Architecture Computations

• Generally we are interested in questions involving computer speed.
  • What are the units of speed in a computer?
• We will look at different ways you could possibly build a computer.
• We will want to be able to discuss performance of different options so we can compare.
• To do this, we must define what performance is.
  • We will discuss performance in some detail later, but for now we will define it to be time spent on a program.
• The basic components of time in a program.
  • The clock
  • The number of instructions in the program.

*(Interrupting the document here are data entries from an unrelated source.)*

## tetragonal S4Sc5Si (space group I4/m)
DFT-HSE06 results
mean atomic volume: 18.1 Å3/atom

## rhombohedral La2O6PbSn (space group R3)
r2SCANh results
theoretical Eg^dir: 3.993 eV
median optical excitation energy: 8.301 eV

## tetragonal AgAl4Ba2Pd3 (space group P-4m2)
DFT-r2SCAN results
E_form: -0.56 eV/atom

## KCdFBrCl (space group Cm)
DFT-HSE06 results
remark: doubtful: it includes the strain energy of another functional's geometry
relative energy vs. the Pm ordering with 57% heteroatomic pairs: 0.765 meV atom⁻¹

## SrNb2O6 (space group P-31m), -1.6% biaxial strain in the (0001) plane
DFT-HSE06 results
length of lattice vector a: 5.207 Å
lattice parameter c: 5.424 Å
mass density: 4.817 g/cc
mean nearest-neighbour distance: 2.031 Å
shortest Nb–neighbor distance in the first coordination shell: 1.966 Å
longest Nb–neighbour distance in the first coordination sphere: 1.966 Å
expt.: unstrained SrNb2O6 (monoclinic, P21/c): density = 5.11 g/cm³ (298 K)

## monoclinic C14H12F4Br2N2 (space group P21/c)
optB88-vdW results
electron effective mass m*: 2.92 m_e

## rhombohedral Br6CdPb2 (space group R-3m)
DFT-r2SCAN results
electron effective mass m*: 0.42 m_e

## CoCuSn2 (space group P-3m1)
DFT-r2SCAN results
length of lattice vector a: 4.001 Å
lattice parameter c: 5.079 Å
mass density: 8.489 g/cc
mean nearest-neighbour distance: 2.560 Å

## monoclinic ClGe2H4IK2 (space group Pm)
DFT-r2SCAN results
E_form: -0.51 eV/atom

## MgIn2Se4 (space group I422), at 4 GPa
PBEsol+D3 results
mean atomic volume: 22.9 Å3/atom

## orthorhombic Al2As3In2N (space group Pmm2), -1% axial strain in the [001] direction
GFN1-xTB (tight binding) results
remark: doubtful: it relaxed to a cell whose proportions differ from the given one's by over 8%
E(ε) − E(0): 0.094 meV atom⁻¹
uniaxial tensile stress (negative in compression): -0.076 GPa

## tetragonal ordered Tl2S2.5Te0.5 (space group I4/m)
DFT-r2SCAN results
electronic density of states near the Fermi level (within about 0.2 eV): 0.439 states/eV per atom

## tetragonal P2PbPd7 (space group I4/mmm), +2.4% equibiaxial strain in (001), other strain components zero
WC results
remark: doubtful
electronic density of states near the Fermi level (within about 0.2 eV): 0.499 states/eV per atom

## ZrTiCoIn (space group P4mm)
PBEsol+DMFT results
largest screened d-shell local moment in the paramagnetic phase: 0.311 μ_B
largest equal-time local magnetic moment of any d shell: 1.633 μ_B
quasiparticle mass enhancement: 1.273

## tetragonal CoCuRbTe2 (space group I-4m2)
DFT-PBEsol results
theoretical band gap Eg: 0.00 eV

## tetragonal CrNi4Pd2Pt (space group P4/mmm)
DFT (LDA) results
remark: not the ground state
frequency of the lowest Γ-point optical mode (negative values denote imaginary frequencies): 110.4 cm⁻¹

## trigonal Cd2Cl2Te (space group P-3m1)
DFT (LDA) results
mean atomic volume: 24.4 Å3/atom

## monoclinic Ag2CdS2Se2Si (space group C2), -1.6% axial strain in the [010] direction
DFT-PBEsol results
mh* (harmonic average over directions): 0.968 m_e
E(ε) − E(0): 0.559 meV atom⁻¹
uniaxial tensile stress (negative in compression): -0.452 GPa

## MnNi5Al (space group P4/mmm)
PET-OMat-S (machine-learned potential) results
remark: not the ground state
mean atomic volume: 12.2 Å3/atom

## BaSrGeS4 (space group P21/m)
DFT-PBEsol results
mh* (harmonic average over directions): 0.568 m_e

## monoclinic Au5InPd6 (space group P2/m)
DFT-PBEsol results
compression modulus: 180 GPa

## monoclinic HfNi3Si4 (space group Pm)
DFT-PBEsol results
length of lattice vector a: 4.971 Å
b: 3.467 Å
lattice parameter c: 6.511 Å
mass density: 7.148 g/cc
mean nearest-neighbour distance: 2.340 Å
conventional unit cell angle β: 104.8 deg

## triclinic C36H32O4 (space group P-1), P = 2 GPa
rVV10 results
mean atomic volume: 8.2 Å3/atom
expt.: C36H32O4 (P-1) at ambient pressure: volume = 9.75 Å³/atom (293 K, diffraction)

## Ti3MoCo4 (space group R-3m)
DFT-HSE06 results
remark: doubtful
magnetization M: 0.71 μB per atom

## monoclinic Hg3Pt2Se2Te3 (space group C2/m)
DFT-r2SCAN results
electronic density of states near the Fermi level (within about 0.2 eV): 0.451 states/eV per atom

## monoclinic Co5Ni7 (space group C2/m)
PET-OMat-S (machine-learned potential) results
mean atomic volume: 10.8 Å3/atom

## orthorhombic tungsten trisulfide (WS3) (space group Pbcn), P = 1.5 GPa
rev-vdW-DF2 results
theoretical band gap Eg: 0.69 eV

## trigonal Au4Bi3Ga3 (space group P3m1), ε_biax = -1% in the (0001) plane
DFT-r2SCAN results
length of lattice vector a: 4.409 Å
lattice parameter c: 13.86 Å
mass density: 11.56 g/cc
mean nearest-neighbour distance: 2.728 Å
shortest Bi–neighbor distance in the first coordination shell: 2.855 Å
longest Bi–neighbour distance in the first coordination sphere: 3.025 Å

## rhombohedral C2Si2Sn (space group R3m)
LDA (VWN) results
electronic density of states near the Fermi level (within about 0.2 eV): 0.135 states/eV per atom

## cubic AgScZn2 (space group Fm-3m)
SevenNet-l3i5 (machine-learned potential) results
compression modulus: 84 GPa

## monoclinic C8NbSi2Ti4W (space group Pm)
DFT-HSE06 results
electronic density of states near the Fermi level (within about 0.4 eV): 0.180 states/eV per atom

## triclinic selenium monosulfide (SeS) (space group P1), ε_biax = +1% in the (001) plane
DSH results
theoretical band gap Eg: 3.19 eV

  • The number of cycles per instruction (CPI)
• The clock
  • Discussed on page 33 of the book.
  • Discussed in appendix B.7
  • This is the driver of the CPU
  • It is an electronic signal that changes between a low signal and a high signal.
  • This could be a sin/cos wave, or probably a shaped.
• A clock cycle
  • Is one iteration of the clock.
  • It generally has a rising edge, where most logic takes place.

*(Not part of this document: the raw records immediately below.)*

First-principles data

- hydroxylated (001)-oriented monoclinic HfO2 surface with 7.6 × 10¹⁴ bridging OH/cm², band of the rock of CH3 bonded to Si (the highest in wavenumber of 3 such; 3 modes per cell) at the reacting site after the step O-H* + SiMe3(NMe2) → O-SiMe3* + HNMe2, supercell cross-section 1.1 nm²: rev-vdW-DF2 (remark: not checked against measurements; the product may have lower forms) infrared intensity (per cell, field normal to the surface) 25 km/mol
- bare (0001)-oriented ruthenium surface, C atom (in C14H16Ru; bonded to H, 2 C and Ru, and to Ru of the surface) of reacted Ru(EtCp)2 (split into C14H16Ru (on Ru) and 2 × H (on Ru)), adsorbed at a surface density of 0.99 × 10¹⁴ per cm²: PBEsol ΔSCF on r2SCAN+rVV10 geometries (remark: its lab check passed, but had no case like this; other products may be lower) core-level C 1s binding energy (from the Fermi level, calibrated to one measured line) 284.58 eV
- indium gallium zinc oxide (InGaZnO4) (space group P2/m, monoclinic), Zn_Ga–V_O complex, Ga and Zn ordered in rows, charge +1, on the O site with 2 Ga at 1.88 to 2.15 Å and 2 Zn at 1.97 Å, atom: Zn with 4 O at 1.92 to 2.13 Å, 2.2 Å from the defect: HSE06 ΔSCF on r2SCAN geometries (remark: such values missed their lab check, which had only other elements) core-level Zn 2p binding-energy shift (relative to the perfect crystal) 1.22 eV
- vanadium silicide (VSi2) (space group P6_222, hexagonal), randomly located silicon vacancy defects (V_Si), 12.2 defects per 100 lattice sites, i.e. 18% of the Si sublattice: PBEsol (remark: the lattice partly rebuilt itself on relaxing; a cell changed shape, which a film might not allow) density of states at the Fermi level 0.61 states/(eV atom)
- Si(111) whose top-layer Si atoms each carry one H, etch step (*Si)3SiH + HBr(g) → (*Si)3SiBr + H2(g) (HBr replacing H), 1.15 nm^2 surface supercell: ωB97M-V//r2SCAN+rVV10 with a CCSD(T) cluster correction (remark: not checked against measurements) adsorption energy before reaction (negative if bound) -0.13 eV, reaction energy (from the separated reactants to the separated products) -0.92 eV, reaction energy (from the separated reactants to the adsorbed products, before desorption) -0.97 eV, desorption energy of the gaseous product 0.04 eV
- amorphous In-Ga-Zn-O (In:Ga:Zn = 1:3:2), Zn atom (bonded to 4 O; 3.88 Å from the defect) at an O vacancy holding two H (charge +2; as one H on metal and a hydroxyl; the missing O was bonded to 1 Ga and 3 Zn; nearest metals Ga at 1.7 Å, Zn at 2.1 Å, Zn at 2.2 Å, Zn at 2.7 Å and Ga at 3.0 Å): r²SCAN (remark: such values missed their lab check; a learned potential made the glass; includes a lasting rearrangement of the glass) quadrupole coupling C_Q of ⁶⁷Zn -27.0 MHz, field-gradient asymmetry η 0.58
- a-SiO2 with an OH site density of 4.1 sites/nm², reaction O-H* + Hf(NMe2)4 → O-Hf(NMe2)3* + HNMe2 (Hf(NMe2)4 = tetrakis(dimethylamido)hafnium) at a full inhibitor layer of trimethoxy(propyl)silane (bound by Si(nPr)(OMe)3 + H* → SiC5H13O2* + CH4O; 2.8 per nm²), less one molecule per cell,, surface cell area 1.45 nm², p = 10 Pa: transition-state theory on optB88-vdW//r2SCAN+rVV10 (remark: not checked against measurements; one patch of a glass that a learned potential made; the slab has a lower form; with estimated vibrations) log10 of the net rate per site in s⁻¹, ignoring competing reactions (150 °C) 4.1, log10 of the net rate per site in s⁻¹, ignoring competing reactions (250 °C) 4.1, log10 of the net rate per site in s⁻¹, ignoring competing reactions (350 °C) 4.0
- first transition state in the aqueous oxidation of the Si-Si bond of Si(SiH3)(OH)2-SiH3 (a cluster model of silicon) by H2O2 with HF, 3 further explicit waters, etchant at 1 mol/L, its parts already together, multistep oxidation; at this point: Si-O forms and H transfer: B3LYP-D4/C-PCM Si-Si distance (bond to the leaving group) 2.364 Å, magnitude of the imaginary frequency 150 cm-1, Si-O distance (forming bond) 2.121 Å, angle between the forming bond and the bond to the leaving group 83 degrees
- splitting of a free TaFCl molecule into neutral TaCl and F fragments: B2GP-PLYP-D3(BJ)//ωB97X-D3(BJ) (remark: not checked against measurements; includes a large, rough spin-orbit shift; a ground state's spin is unsure; spin-contaminated) bond dissociation energy at 0 K 6.67 eV
- Ge (space group Fd-3m, cubic), stretched along [111] with all other stress components relaxed to a constant 4 GPa hydrostatic pressure, stress and strain in excess of their hydrostatic values: RPBE true tensile stress (at 15% tensile strain) 13.9 GPa, true tensile stress (at 17.5% tensile strain) 14.6 GPa, true tensile stress (at 20% tensile strain) 14.7 GPa, true tensile stress (at 22.5% tensile strain) 14.5 GPa, true tensile stress (at 25% tensile strain) 14.2 GPa
- bimolecular gas-phase exchange RhCl(PF3)2 + Al(CH3)3 → Rh(CH3)(PF3)2 + Al(CH3)2Cl: transition-state theory with Eckart tunneling on r2SCAN-D4//ωB97X-D3(BJ) (remark: not checked against measurements; in ωB97M-V at 300 °C it's limited by collisions, so only an upper bound; overstated, as the saddle lies below the reactants; the pair may be trapped as a complex) log10 of the rate constant in cm³ molecule⁻¹ s⁻¹ (100 °C, high-pressure limit) -9.5, log10 of the rate constant in cm³ molecule⁻¹ s⁻¹ (200 °C, high-pressure limit) -9.5, log10 of the rate constant in cm³ molecule⁻¹ s⁻¹ (300 °C, high-pressure limit) -9.4, log10 of the rate constant in cm³ molecule⁻¹ s⁻¹ (400 °C, high-pressure limit) -9.4
- gaseous Zn(CH3)2: ωB97X-D3(BJ) dipole moment 0.00 D
- an S vacancy near the interface of amorphous HfO2 on monolayer WS2, 1.5 Å into the monolayer WS2 from interface 2, at a site bonded to 3 W: HSE06+D3(BJ) (remark: one site in one model; this method missed its lab check) vertical level above valence band of monolayer WS2 (charge 0 to -1) 1.78 eV, relaxation energy after the vertical transition (charge 0 to -1) 0.25 eV, vertical level above valence band of monolayer WS2 (charge -1 to 0) 1.30 eV, relaxation energy after the vertical transition (charge -1 to 0) 0.23 eV, mass-weighted displacement ΔQ between the charge states (0/-1) 5.9 amu^½ Å
- gas-phase reaction ZrCl4 → ZrCl3 + Cl: a collision-limit estimate on r2SCAN-D4//PBE0-D3(BJ) with Lindemann falloff (remark: not checked against measurements) log10 of an upper bound on the rate constant in s⁻¹ (300 °C, in 100 Pa of N2) -26.8
- the gas-phase dissociative ionization e⁻ + CH2FCH=CH2 → CHFCHCH2 + H⁺ + 2 e⁻, parent molecule: 3-fluoropropene: ωB97M-V//ωB97X-D3(BJ) thermochemical threshold energy at 0 K 16.98 eV
- wurtzite BeO (space group P6_3mc, hexagonal), V_Be–H_i complex, most stable configuration of each charge state: HSE06 (remark: not checked against measurements) transition level above valence band (+1/0) 0.88 eV, pressure coefficient of the transition level's height above the valence band (+1/0) -6 meV/GPa, pressure coefficient of the transition level's depth below the conduction band (+1/0) 56 meV/GPa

  • But we can shape the clock if we wish, more on that later.
  • (From alanclements.org)
• The clock frequency is the amount of cycles run in a given time period.
  • Normally this is cycles per second.
  • The unit for this is Hertz (Hz).
  • A 1 Hz Clock has a frequency of one cycle per second.
  • $\frac{\text{cycles}}{\text{second}}$
  • What are typical clock rates?
• Clock cycle time
  • This is $\frac{\text{seconds}}{\text{cycle}}$
  • My windows machine claims to run at 2.6GHz, how long is each cycle?
    • $2.6GHz = \frac{2.6\times10^{9}\text{cycles}}{1\text{second}}$.
    • That is the same as $\frac{1\text{second}}{2.6\times10^{9}\text{cycles}}$
    • Or $\frac{1}{2.6} \times 10^{-9} \frac{\text{seconds}}{\text{cycle}}$
    • or $0.38 \times 10^{-9} \frac{\text{seconds}}{\text{cycle}}$
    • So a cycle is $0.38 \times 10^{-9} \text{seconds}$.
    • So a cycle is $3.8 \times 10^{-10} \text{seconds}$.
    • This doesn't seem like a good answer, let's change units.
    • What unit do I want? (nano seconds or pico seconds?) (pico)
    • $ 1 \text{second} = 1 \times 10^{12} \text{pico seconds}$
    • $3.8 \times 10^{-10} \text{seconds} \times \frac{1 \times 10^{12} \text{pico seconds}}{1 \text{seconds}}$
    • $3.8 \times 10^{\cancel{-10} 1} \cancel{\text{seconds}} \times \frac{1 \times 10^{\cancel{12} 2} \text{pico seconds}}{1 \cancel{\text{seconds}}}$ That 12 should be canceled
    • Or $3.8 \times 10^2$ps
    • Or 380 ps/cycle.
  • Why is this important?
    • this is, in theory, how long it will take to execute a single instruction!
• The number of instructions per program.
  • These are machine/assembly instructions.
  • We will be able to tell the difference later, but for now you can think of them as semi-equivalent.
  • Right now we will consider all instructions of equal weight.
  • We will discover that this is not the case later.
  • We will discuss this in more detail later.
• The final part of the mix is CPI or IPC .
  • Cycles per instruction.
  • Ideally we would like to be able to execute an instruction every cycle.
  • But we might not be able to do this.